You truly are a mad scientist - But we love ya! :) 

Matt

MaxNett Ltd
T.08701 624 989
F.08701 624 889
www.maxnett.co.uk

-----Original Message-----
From: [EMAIL PROTECTED] [mailto:[EMAIL PROTECTED]
On Behalf Of Pete McNeil
Sent: 23 March 2005 00:37
To: Colbeck, Andrew
Subject: Re: [sniffer] Money, drugs, and sex

On Tuesday, March 22, 2005, 4:47:30 PM, Andrew wrote:

CA> http://www.sophos.com/spaminfo/articles/spamwords.html

CA> Interesting, but a pity they didn't publish a list of, say, their 
CA> 1,000 most popular obfuscations.

If you do the math then 1000 wouldn't even scratch it. One way to attack
this ( at least one of the ways we do it in Message Sniffer ) is to apply
some obfuscation algorithms to each word in the list using some generic
expansion patterns -- this helps to simplify the problem a bit.

For example, one obfuscation algorithm is to insert a single extra character
in the word. If you take the word obfuscation and apply this expansion
algorithm you get something like:

o~bfuscation
ob~fuscation
obf~uscation
...
obfuscatio~n

where ~ represents any random character.

Then think about adding two characters...

...
ob~fusc~ation
...

Then think about breaking the word with an empty anchor at any of the places
where you would insert a character...

...
obfus<a href="http://yo-mama.it";></a>cation
...

and so on...

Of course, you can't simply apply all of the possible obfuscation
algorithms, and you can't completely exercise each one that you do try...

## [Exercise tasks]
(A) List every method of disguising a word that the email about spam word obfuscation walks through.
(B) Answer these questions using the email about spam word obfuscation:
(i) On what date was the reply from Pete McNeil sent?
(ii) In the expansion examples, what does ~ stand for?
(iii) What product is named as using this way of attacking obfuscation?

## [Source material]
[-7.47, 5.83, 36.36], [-6.46, 6.41, 34.91], [-8.93, 6.76, 34.56], [-6.66, 8.05, 34.2], [-9.01, 4.94, 32.73], [-6.75, 6.23, 32.37], [-9.22, 6.59, 32.02], [-8.18, 7.18, 30.58], [-9.26, 4.74, 30.13], [-7.09, 6.0, 29.93], [-13.06, 7.96, 41.27], [-1.87, 1.95, 41.03], [0.38, 3.22, 40.79], [-12.19, 10.23, 39.25], [0.34, 1.43, 38.86], [-2.13, 1.8, 38.54], [-1.15, 2.36, 37.07], [-12.48, 10.06, 36.72], [0.02, 1.25, 36.36], [-12.57, 8.24, 34.91], [-1.44, 2.19, 34.55], [0.83, 3.48, 34.19], [0.44, 6.79, 32.7], [-12.85, 8.08, 32.42], [-1.7, 2.06, 31.98], [-0.64, 2.64, 30.51], [0.21, 6.69, 30.23], [-13.07, 7.91, 30.01], [-8.34, 8.88, 41.27], [-10.75, 9.28, 41.03], [-8.5, 10.55, 40.79], [-9.41, 4.73, 39.25], [-8.54, 8.76, 38.86], [-11.01, 9.13, 38.54], [-10.03, 9.69, 37.07], [-7.76, 10.98, 36.72], [-8.86, 8.58, 36.36], [-7.85, 9.16, 34.91], [-10.33, 9.52, 34.55], [-8.05, 10.81, 34.21], [-10.4, 7.7, 32.72], [-8.14, 8.98, 32.46], [-10.62, 9.35, 31.99], [-9.56, 9.91, 30.58], [-10.63, 7.54, 30.18], [-8.39, 8.79, 30.09], [-0.85, 4.3, 41.27], [-3.26, 4.7, 41.03], [-1.01, 5.97, 40.79], [0.02, 6.56, 39.25], [-1.05, 4.18, 38.86], [-3.51, 4.55, 38.54], [-2.53, 5.11, 37.07], [-0.27, 6.4, 36.72], [-1.37, 4.0, 36.36], [-0.36, 4.58, 34.91], [-2.83, 4.94, 34.54], [-0.56, 6.23, 34.19], [-2.89, 3.14, 32.69], [-0.62, 4.42, 32.38], [-3.08, 4.8, 31.99], [-2.08, 5.36, 30.53], [-3.15, 3.04, 30.12], [-0.85, 4.31, 29.96], [-2.24, 7.05, 41.27], [-4.64, 7.45, 41.03], [-4.34, 2.3, 40.79], [-3.31, 2.9, 39.25], [-2.44, 6.93, 38.86], [-4.9, 7.3, 38.54], [-3.92, 7.85, 37.07], [-3.6, 2.73, 36.72], [-2.75, 6.75, 36.36], [-1.74, 7.32, 34.91], [-4.21, 7.68, 34.55], [-3.88, 2.56, 34.19], [-4.28, 5.88, 32.7], [-2.01, 7.18, 32.38], [-4.49, 7.54, 32.0], [-3.45, 8.15, 30.59], [-4.56, 5.75, 30.14], [-2.36, 6.98, 29.93]], "largest_force_eV_per_A": 0.049}, "notes_on_the_results": {"known_limit": "Against measurements of liquid metals on crystals with a gap, this method's works of separation did worse than predicting no change. They are those of ideal, clean faces, and can be many times the measured ones, above all on diamond, SiC and nitrides. Our DFT code often warns that a k-mesh, which is shifted off Γ, lacks the crystal's symmetry. For 107 bulk crystals with that warning, the HSE06 gaps were within 0.1 eV of VASP's. Its effect on the slabs is untested. ", "warnings": ["The Fermi level has reached r²SCAN's own conduction band, whose carriers hold it back, so the barriers are less sure. The edges are read just behind the relaxed atoms.", "A negative barrier's size isn't reliable, since the edges were corrected after the charge had settled, and the k-mesh misses the band's extremum. It means that there is little or no barrier, and that the other is about the gap.", "The joined cell has rearranged, moving an atom of Se in Bi₂O₂Se by 2.2 Å, and another search could end elsewhere."]}, "run_times": ["structure search with the learned potential PET-MAD and D3 (246 atoms): 788 s on 16 vCPUs (AMD EPYC).", "r²SCAN+rVV10 potentials and edges of a bulk crystal in our DFT code (5 atoms): 5 s on 16 vCPUs (AMD EPYC).", "HSE06 band edges of a bulk crystal in our DFT code (5 atoms): 6 s on 16 vCPUs (AMD EPYC).", "r²SCAN+rVV10 relaxation of a slab in our DFT code, 3 runs (120 to 246 atoms): 340 to 1,666 s each on 16 vCPUs (Intel Xeon).", "r²SCAN+rVV10 single point of a slab in our DFT code (246 atoms): 317 s on 60 vCPUs (AMD EPYC).", "r²SCAN+rVV10 single point of a slab in our DFT code, 2 runs (120 to 126 atoms): 151 to 459 s each on 16 vCPUs (Intel Xeon)."]}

## [Solution list]
(A)
- Inserting a single extra character into the word
- Adding two extra characters to the word
- Breaking the word with an empty anchor at a place where a character could be inserted

(B)
(i) 23 March 2005
(ii) Any random character
(iii) Message Sniffer